# [To do]
Of the lines below, copy those that hold the word "plane".

Stored records
[PBE] AlBN₂ (R3m, rhombohedral), (11-20) surface, 8.6 Å thick film: calculated E_g^dir = 2.543 eV
[PBEsol] rhombohedral copper scandium oxide: calculated E_g^dir = 2.166 eV [measured: optical gap = 3.88 eV (3-layer polytype, powder, UV-vis absorption spectra)]
[LDA] WZ indium phosphide: calculated E_g^dir = 0.671 eV [measured: InP (P63mc): band gap = 1.42 eV (nanostructure, 300 K, photoluminescence)]
[HSEsol] A-type Lu2O3 (P-3m1), (0001) surface, 11.4 Å film: calculated E_g^dir = 5.367 eV [measured: bulk Lu2O3 (cubic, Ia-3): band gap = 5.8 eV]
[PBE] Al₂GaP₃ (P3m1, trigonal), (11-20) surface, 5.8 Å thick film: calculated E_g^dir = 0.577 eV
[r2SCAN] ZnCd₂Te₃ (Imm2, orthorhombic), (100) surface, 4.5 Å thick film: calculated E_g^dir = 2.491 eV
[HSE06] CaC2 (I4/mmm): calculated E_g^dir = 3.769 eV
[HSE06] HfTiO₄ (hafnium titanate) (P2/c, monoclinic), (010) surface, 11.2 Å thick film: calculated E_g^dir = 4.940 eV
DFT results

r²SCAN run on NiPtBi2O8 (No. 10) finished: DOS spin polarization near E_F = 2.27 %, largest local magnetic moment (spin contribution) = 1.279 Bohr magnetons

Simulation summary

CsLiMnTe2 (I-4m2), Cr(Mn) defect, substitution level 1/5 by r2SCAN+rVV10 (remark: not the ground state) => calculated largest spacing between adjacent energy levels near the Fermi level 0.703 eV, calculated E_LUMO − E_HOMO 0.235 eV
ordered Mg1.5Zn0.5SnO3 (Pm), neutral Vac(Sn) defect (site 1 of 2), simulation box of 24 atoms by PBE0-1/3 (remark: doubtful) => calculated largest spacing between adjacent energy levels near the Fermi level 2.626 eV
First-principles data

formula & symmetry & theory & energy of formation [eV per atom] & measured \\
\hline
InSc$_{2}$Sb & I$\bar{4}$m2, #119 & DFT (r2SCAN) & -0.70 & - \\
KPuCl5 & C2/c & r²SCAN+U & -2.09 & - \\
NaRaBO3 & C2/m & DFT (r2SCAN) & -2.67 & - \\
Ga$_{3}$Ba$_{2}$Si & Fmmm, #69 & DFT (r2SCAN) & -0.58 & - \\
CdO & P42/mnm & DFT (r2SCAN) & -1.15 & CdO (fcc, Fm-3m): formation enthalpy -258.2 kJ/mol, or -1.338 eV/atom (298 K) \\
Ga$_{3}$RhScY$_{2}$Si$_{2}$ & Amm2, #38 & DFT (r2SCAN) & -0.84 & - \\
Tl2HgPaBr6 & P1 & r²SCAN+rVV10 & -1.18 & - \\
Mg3IrPd2In3 & P-62m & DFT (r2SCAN) & -0.45 & - \\
SnPd$_{2}$Ca$_{2}$ & C2/c, #15 & DFT (r2SCAN) & -0.82 & - \\
Pt$_{4}$NbZr & C2/m, #12 & DFT (r2SCAN) & -0.93 & - \\
La2Ru & Pnma & DFT (r2SCAN) & -0.28 & - \\
AcPb$_{2}$TlBr$_{8}$ & P2/m, #10 & r²SCAN+rVV10 & -1.39 & - \\
NpBe$_{2}$TlCl$_{8}$ & R$\bar{3}$, #148 & r²SCAN+U & -1.79 & - \\
InSr$_{2}$SbP & P2$_{1}$/m, #11 & r²SCAN+rVV10 & -0.93 & - \\
VU$_{2}$K$_{2}$Se$_{6}$ & C2/m, #12 & r²SCAN+rVV10 & -1.47 & - \\
MnCuCl$_{6}$ & C2/m, #12 & r²SCAN+U+rVV10 & -0.84 & - \\
copper(II) tantalate & Imm2, #44 & DFT (r2SCAN) & -2.51 & - \\
Cu$_{2}$Mg$_{5}$Y & Immm, #71 & DFT (r2SCAN) & -0.08 & - \\
AgPdSr & Cmcm, #63 & DFT (r2SCAN) & -0.44 & - \\
CrTi4Te8 & C2/m & r²SCAN+rVV10 & -0.79 & - \\
Mg$_{2}$KCs$_{2}$F$_{7}$ & I4/mmm, #139 & DFT (r2SCAN) & -3.43 & - \\
K4La3PrS8 & R-3m & r²SCAN+rVV10 & -2.19 & - \\
Sc5IrPt4 & P4/mmm & DFT (r2SCAN) & -1.26 & - \\
CsAgSeBr6 & P312 & r²SCAN+rVV10 & -0.59 & - \\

{"formula": "Ba4Ir2O9", "sg": "P-3m1", "xc": "r2SCAN", "centroid of the phonon DOS [cm⁻¹]": 274, "first-moment Debye temperature [K]": 525, "largest phonon band gap [cm⁻¹]": 129, "ZPVE [meV per atom]": 50.9, "specific heat c_v at 298 K [J/(g K)]": 0.290}
{"formula": "BaLaBiNiO6", "sg": "No. 1", "xc": "r2SCAN+U", "Ba-projected mean phonon frequency [cm⁻¹]": 115, "La-projected mean phonon frequency [cm⁻¹]": 118, "Bi-projected mean phonon frequency [cm⁻¹]": 163, "Ni-projected mean phonon frequency [cm⁻¹]": 205, "O-projected mean phonon frequency [cm⁻¹]": 360}
{"formula": "CoMnCrO4", "sg": "No. 91", "xc": "r2SCAN+U", "Co-projected mean phonon frequency [cm⁻¹]": 208, "Mn-projected mean phonon frequency [cm⁻¹]": 286, "Cr-projected mean phonon frequency [cm⁻¹]": 323, "O-projected mean phonon frequency [cm⁻¹]": 459}
{"formula": "SrZnO2", "sg": "Pnma", "xc": "r2SCAN", "Sr-projected mean phonon frequency [cm⁻¹]": 146, "Zn-projected mean phonon frequency [cm⁻¹]": 192, "O-projected mean phonon frequency [cm⁻¹]": 369}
Computed values

At the r²SCAN+SOC level, Pb substituting for Si (8-fold site) in Nb5Si4 (P63/mcm) (1 in 16) shows a density of states within about 0.4 eV of the Fermi level of 0.549 states/eV per atom.

According to DFT (PBEsol), a (10-10) slab of AlNiTh (P-62m) (d_slab = 6.0 Å) has a density of states within about 0.2 eV of the Fermi level of 0.852 states/eV per atom.

At the DFT (PBEsol) level, Al5CoRh4 (P4/mmm) shows a lowest optical phonon at the zone centre (negative if imaginary) of 82.30 cm⁻¹.

According to HISS+SOC, the (100) surface of Nb2Pd (Fmmm) (5.4 Å film) has a density of states within about 0.2 eV of the Fermi level of 0.501 states/eV per atom.

At the DFT (PBEsol) level, the (010) surface of LiVTiSe4 (Cm) (5.2 Å film) shows a surface energy of 0.61 J/m².

According to r²SCAN+D3(BJ)-ATM, a neutral Bi-site vacancy in rhombohedral TaBiBa2O6 (40-atom supercell, elemental reference states) (remark: doubtful: it includes the strain energy of another functional's geometry) has a formation energy of 4.72 eV.

According to DFT (LDA), the (100) surface of MgLaCu2Al (I-4m2) (4.1 Å film) has a work function of 3.23 eV.

According to r²SCAN+D3(BJ), a neutral Sn-site vacancy (site 1 of 2) in Sn3Zr2S10 (P-3m1) (45-atom supercell, elemental reference states) has a formation energy of 3.60 eV.

According to hybrid DFT (HSE06), Ga-site Cu in GaPt4Si (P4/mmm) (1 in every 4 substituted) has a density of states within about 0.4 eV of the Fermi level of 0.199 states/eV per atom.

According to PET-OMat-S (machine-learned potential), Ag7Au2 (P-62m) (remark: without LO-TO splitting) has a highest zone-center phonon of 154 cm⁻¹.

According to DFT (PBEsol), a (001) slab of CrB-type manganese monoboride (d_slab = 17.6 Å) has a calculated band gap of 0.00 eV. Experimentally, bulk MnB (Pnma) has a band gap of 0 eV (a metal, no gap).

According to PET-OMAD-S (machine-learned potential), SnZnAsSb (Cc) has a lowest optical phonon at the zone centre (negative if imaginary) of 47.79 cm⁻¹.

At the PET-OMAD-S (machine-learned potential) level, MoSc6As2 (P-62m) (remark: without LO-TO splitting) shows a highest zone-center phonon of 288 cm⁻¹.

At the hybrid DFT (HSE06) level, a neutral N-site vacancy (5-fold site) in Zr5N5O2 (C2/m) (periodic cell with 36 atoms) (remark: doubtful: the average over energy may be far from the value at the Fermi level itself, and can even change the other way) shows a density of states within about 0.4 eV of the Fermi level of 0.075 states/eV per atom.

According to hybrid DFT (HSE06), a slab model of the (110) surface of AlNiLaMg (~8 Å thick, indexed on the ordered crystal's axes) has a calculated band gap of 0.00 eV.

At the DFT (PBEsol) level, a neutral C-on-N antisite (next to 6 Hf) in Hf3Zr2CN4 (C2/m) (30-atom cell, from the pure elements) shows a formation energy of 1.35 eV.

Calculated properties

We ran HSE06+D3(BJ) on monoclinic Bi4SOSe2Cl4 in #8 (remark: doubtful: the cell and its end members may not have kept one structure) and found that its ΔE_mix vs. P3m1 Bi2SSeCl2 and P3m1 Bi2OSeCl2 is -5.218 meV/atom.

* GaSb (Pa-3): DFT (PBEsol) heat of formation -0.04 eV per atom [measured: GaSb (F-43m): formation enthalpy -0.217 eV per atom]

DFT results

We ran PBEsol on CdHg3Mg2O6 [P1] and found that its excess enthalpy over a mechanical mixture of Cmc21 Hg2MgO3 and Cmc21 Cd2MgO3 is -0.773 meV/atom.

When CdHgMgO3 [Cc] is calculated with PBEsol, the excess enthalpy over a mechanical mixture of Cmc21 Hg2MgO3 and Cmc21 Cd2MgO3 is -2.119 meV/atom.

We ran HSE12 on Cd3HgMg2O6 [P1] (remark: doubtful: it includes the strain energy of another functional's geometry) and found that its excess enthalpy over a mechanical mixture of Cmc21 Hg2MgO3 and Cmc21 Cd2MgO3 is -1.268 meV/atom.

First-principles data

At the PBEsol level, a neutral In monovacancy (V_In) in Ni₃InSnS₂ (space group R3̄m) (28-site supercell) shows a density of states within about 0.4 eV of the Fermi level of 0.480 states/eV per atom.
At the HSE06 level, a neutral Te monovacancy (V_Te) (site 2 of 5) in ordered Mg₀.₄Cd₀.₆Te (space group Cm) (vs. pure elements, 30 atoms/cell) (remark: doubtful: it includes the strain energy of another functional's geometry) shows a defect formation energy of 3.52 eV.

BN (F-43m), in shear on (111) along [1-10], other stresses relaxed / DFT-r2SCAN / elastic strain energy per atom at a shear strain of 21%: 271.5 meV atom⁻¹ / elastic strain energy per atom at a shear strain of 24.5%: 359.5 meV atom⁻¹ / elastic strain energy per atom at a shear strain of 28%: 454.9 meV atom⁻¹ / elastic strain energy per atom at a shear strain of 28.9%: 481.1 meV atom⁻¹ / elastic strain energy per atom at a shear strain of 29.3%: 494.3 meV atom⁻¹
Simulation summary

RbCr5Se8 (P2/m)
functional: r2SCAN meta-GGA
calculated minimum direct band gap: 0.53 eV

Mn2Fe2SiP (Pm)
functional: r2SCAN meta-GGA
maximum on-site magnetic moment: 3.12 μB
magnetisation μ0M: 1.53 T
magnitude of the spin polarization at the Fermi level: 46 %
min(E_non-FM) − EFM: 65 meV per magnetic atom

Lu2O2S (P-3m1)
functional: DFT (PBE)
total magnetic moment per atom: 0.00 Bohr magnetons per atom

Na4GeO4 (P-1)
functional: DD-r2SCANH with spin-orbit coupling
minimum direct energy gap less the fundamental gap with the dielectric-dependent hybrid DD-r²SCANH: 0.09 eV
Simulation summary

With PBEsol, we obtain for Zn2AlNS2 (Cmc21) a K0 of 107 GPa.

Calculations on CaCu2SiSe3Te (Ama2) with r2SCAN (remark: doubtful: it includes the strain energy of another functional's geometry) yield an energy measured from that of the Cm ordering with an unlike-pair fraction of 54% of 8.760 meV/atom.

Calculations on CaSr3Pd (I4mm) with PBEsol yield a formation energy of -0.3 eV per atom.

Calculations on Ba2AlO4 (I4/mmm) with BEEF-vdW yield a K0 of 85 GPa.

PbBi₂S₄ in Cmcm
functional: MS-B86bl
calculated Eg (direct): 1.238 eV

ordered In₀.₂₅Al₀.₇₅Sb₀.₅As₀.₅ in R3m, -2.25% equibiaxial strain in (0001)
functional: r²SCAN
remark: doubtful: the gap is so narrow that the bands may be crossed or inverted
calculated Eg (direct): 0.113 eV

PbMg₃SeTe₃ in Pmm2
functional: HSE
calculated Eg (direct): 2.485 eV

γ-nitrogen
functional: DSH
calculated Eg (direct): 14.73 eV
experiment: N2 (Pa-3): optical gap 8.5 eV (film, 6 K, VUV absorption)

Ba2SrIn2As4 in C2/m, +0.8% biaxial strain in the (001) plane
functional: HSE
calculated Eg (direct): 0.795 eV
energy difference ΔE with respect to the unstrained lattice: 0.941 meV atom⁻¹
average in-plane normal stress (+ tensile, − compressive): 0.664 GPa

In₇P₄As₃ in R3m, R3m ordering, 29% unlike pairs
functional: HSE
calculated Eg (direct): 0.870 eV

cubic hafnium oxide
functional: GGA-PBEsol
calculated Eg (direct): 3.747 eV
experiment: HfO2 (monoclinic, P21/c): smallest direct gap 5.61 eV (powder, 300 K, diffuse reflectance)

RbCaSbCl₆ in P312
functional: B3PW91
calculated Eg (direct): 4.878 eV

TiSi3O8 in P2/m
functional: GGA-PBEsol
calculated Eg (direct): 1.203 eV

PdNb₂O₆ in C2/m, in the unit cell of CuNb₂O₆
functional: GGA-PBEsol
remark: doubtful: the gap is so narrow that the bands may be crossed or inverted
calculated Eg (direct): 0.226 eV

K₂AgBr₇ in I4/mmm
functional: HSE
calculated Eg (direct): 1.278 eV
hole effective mass mh* harmonically averaged over directions: 0.508 mₑ

ordered PbZnS₀.₅Se₁.₅ in R3m, in the unit cell of Pb₂Cd₂SSe₃
functional: HSE
calculated Eg (direct): 1.784 eV

YAlGaN3 in Imm2, on the lattice of YScGaN3
functional: HSE
calculated Eg (direct): 2.012 eV

MgGeAs₂ (magnesium germanium arsenide) in I-42d, under 1 GPa pressure
functional: DD-PBE0
calculated Eg (direct): 1.285 eV

W3MoSe2Te6 in P3m1
functional: r2SCAN+rVV10
calculated Eg (direct): 0.367 eV

SrPbMo2O8 in I-4
functional: HSE
calculated Eg (direct): 4.736 eV

TiRuBr₆ in P-31m, +1% equibiaxial strain in (0001)
functional: HSE
calculated Eg (direct): 1.579 eV

SrCuInS₃ in Cmcm, -1% uniaxial strain parallel to [001]
functional: HSE
calculated Eg (direct): 1.603 eV

WGeO₄ in Pnna, -1% equibiaxial strain in (001)
functional: sX-LDA
calculated Eg (direct): 1.454 eV

alpha-As2Te3 in C2/m, +4.5% shear strain between [001] and [010]
functional: M06-2X
calculated Eg (direct): 2.467 eV
experiment: unstrained As2Te3 (monoclinic, C2/m): band gap 1.0 eV (0 K)

Cu3N in Pm-3m, +1.6% biaxial strain in the (110) plane, other dimensions held
functional: GGA-PBEsol
remark: doubtful: the gap is so narrow that the bands may be crossed or inverted
calculated Eg (direct): 0.609 eV
experiment: Cu3N (Pm-3m): smallest direct gap 2.21 eV (film, deposited in pure N2 at 3.5 Pa, Tauc plot)

Li₂Ba₇Cd₂P₁₂O₄₀ in P-1
functional: RS-DDH
calculated Eg (direct): 7.524 eV

r-BN in R3m, +3% shear strain between [1-100] and [11-20]
functional: GFN1-xTB (tight binding)
calculated Eg (direct): 4.035 eV
experiment: BN (hexagonal (layered), P63/mmc): smallest direct gap 6.42 eV (film, 300 K, photocurrent excitation spectroscopy)

GaYN2 in P-3m1
functional: r²SCAN
calculated Eg (direct): 2.538 eV

K₂BaTa₂O₇ in I4/mmm
functional: DFT-LDA
calculated Eg (direct): 2.397 eV

BaBi₂HfO₆ in R3, shear strain of +2.25% between the [0001] and [1-100] directions
functional: mBEEF
calculated Eg (direct): 3.483 eV

Tl₂Ti₂O₇ in C2/m
functional: HSE
calculated Eg (direct): 3.315 eV

Hf3ZrNi4Ga2Sb2 in C2, +2.4% uniaxial strain along [001]
functional: r²SCAN
calculated Eg (direct): 0.500 eV

Be₃CdHg₃S₇ in R3m, -1% uniaxial strain parallel to [0001]
functional: HSE
calculated Eg (direct): 1.310 eV

C4H8I4Sn in P-421c, +0.5% biaxial strain in the (110) plane
functional: HSE06+D3
calculated Eg (direct): 4.239 eV

ordered Si₀.₅Sn₀.₅ in I-4
functional: GGA-PBEsol
calculated Eg (direct): 0.764 eV

Ag₂TiS₃ in Cc
functional: HSE
calculated Eg (direct): 2.083 eV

{"compound": "LaSr2SbO6", "space_group": "P2_1/c", "system": "n-type conduction", "method": "HSE06 + spin-orbit coupling", "thermoelectric power at 900 K and a carrier density of 1e+18 cm⁻³ [uV/K]": -658, "thermoelectric power at 900 K and a carrier density of 1e+19 cm⁻³ [uV/K]": -460, "thermoelectric power at 900 K and a carrier density of 1e+20 cm⁻³ [uV/K]": -271, "thermoelectric power at 900 K and a carrier density of 1e+21 cm⁻³ [uV/K]": -120}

| formula | system | functional | remark | result |
|---|---|---|---|---|
| pristine Ru(0001) | Si atom (in H3NSi3; bonded to H and N, and to 2 Ru of the surface; one of 2 alike) of reacted trisilylamine (split into H6NSi3 (on Ru) and 3 × H (on Ru)), 0.99 nm⁻² coverage | PBEsol ΔSCF on r²SCAN+rVV10 geometries | not checked against measurements; other products may be lower | Si 2p3/2 binding energy shift relative to Si bonded to 3 H and N in gas-phase SiH3(NSi2H6), with the work function of the adsorbate-free surface added -1.92 eV |
| amorphous SiO2 with 4.1 OH groups/nm² | Si atom (in C6H14NSi; bonded to N and 2 C, and to O of the surface) of the adsorbed product of the step O-H* + SiMe3(NC4H8) → O-SiMe2(NC4H8)* + CH4, 0.69 nm⁻² coverage | r²SCAN ΔSCF on r²SCAN+rVV10 geometries | not checked against measurements; one small patch, and a learned potential made the glass; the surface is metastable, as it has a lower form; the product may have lower forms | core-level Si 2p3/2 binding-energy shift (relative to Si bonded to N and 3 C in gaseous SiMe3(NC4H8)) 1.32 eV; initial-state part of the Si 2p3/2 shift (relative to Si bonded to N and 3 C in gaseous SiMe3(NC4H8)) 1.77 eV; final-state (screening) part of the Si 2p3/2 shift (relative to Si bonded to N and 3 C in gaseous SiMe3(NC4H8)) -0.45 eV |
| pristine Mo(110) | Si atom (bonded to 4 Mo of the surface) of reacted SiCl2 (split into Si (on Mo) and 2 × Cl (on Mo)), 0.89 nm⁻² coverage | r²SCAN ΔSCF on r²SCAN+rVV10 geometries | not checked against measurements; other products may be lower | Si 2p3/2 BE shift from Si with 2 bonded Cl neighbors in SiCl2 vapor (WF of the adsorbate-free surface added) -6.52 eV; Si 2p3/2 BE shift due to initial-state effects, relative to Si with bonds to 2 Cl in SiCl2 vapor, with the adsorbate-free surface's WF added -2.25 eV; core-hole screening part of ΔEB(Si 2p3/2) relative to Si coordinated by 2 Cl in SiCl2(g), with the adsorbate-free work function Φ added -4.27 eV |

# [Your solution]
Ba2SrIn2As4 in C2/m, +0.8% biaxial strain in the (001) plane
average in-plane normal stress (+ tensile, − compressive): 0.664 GPa
Cu3N in Pm-3m, +1.6% biaxial strain in the (110) plane, other dimensions held
C4H8I4Sn in P-421c, +0.5% biaxial strain in the (110) plane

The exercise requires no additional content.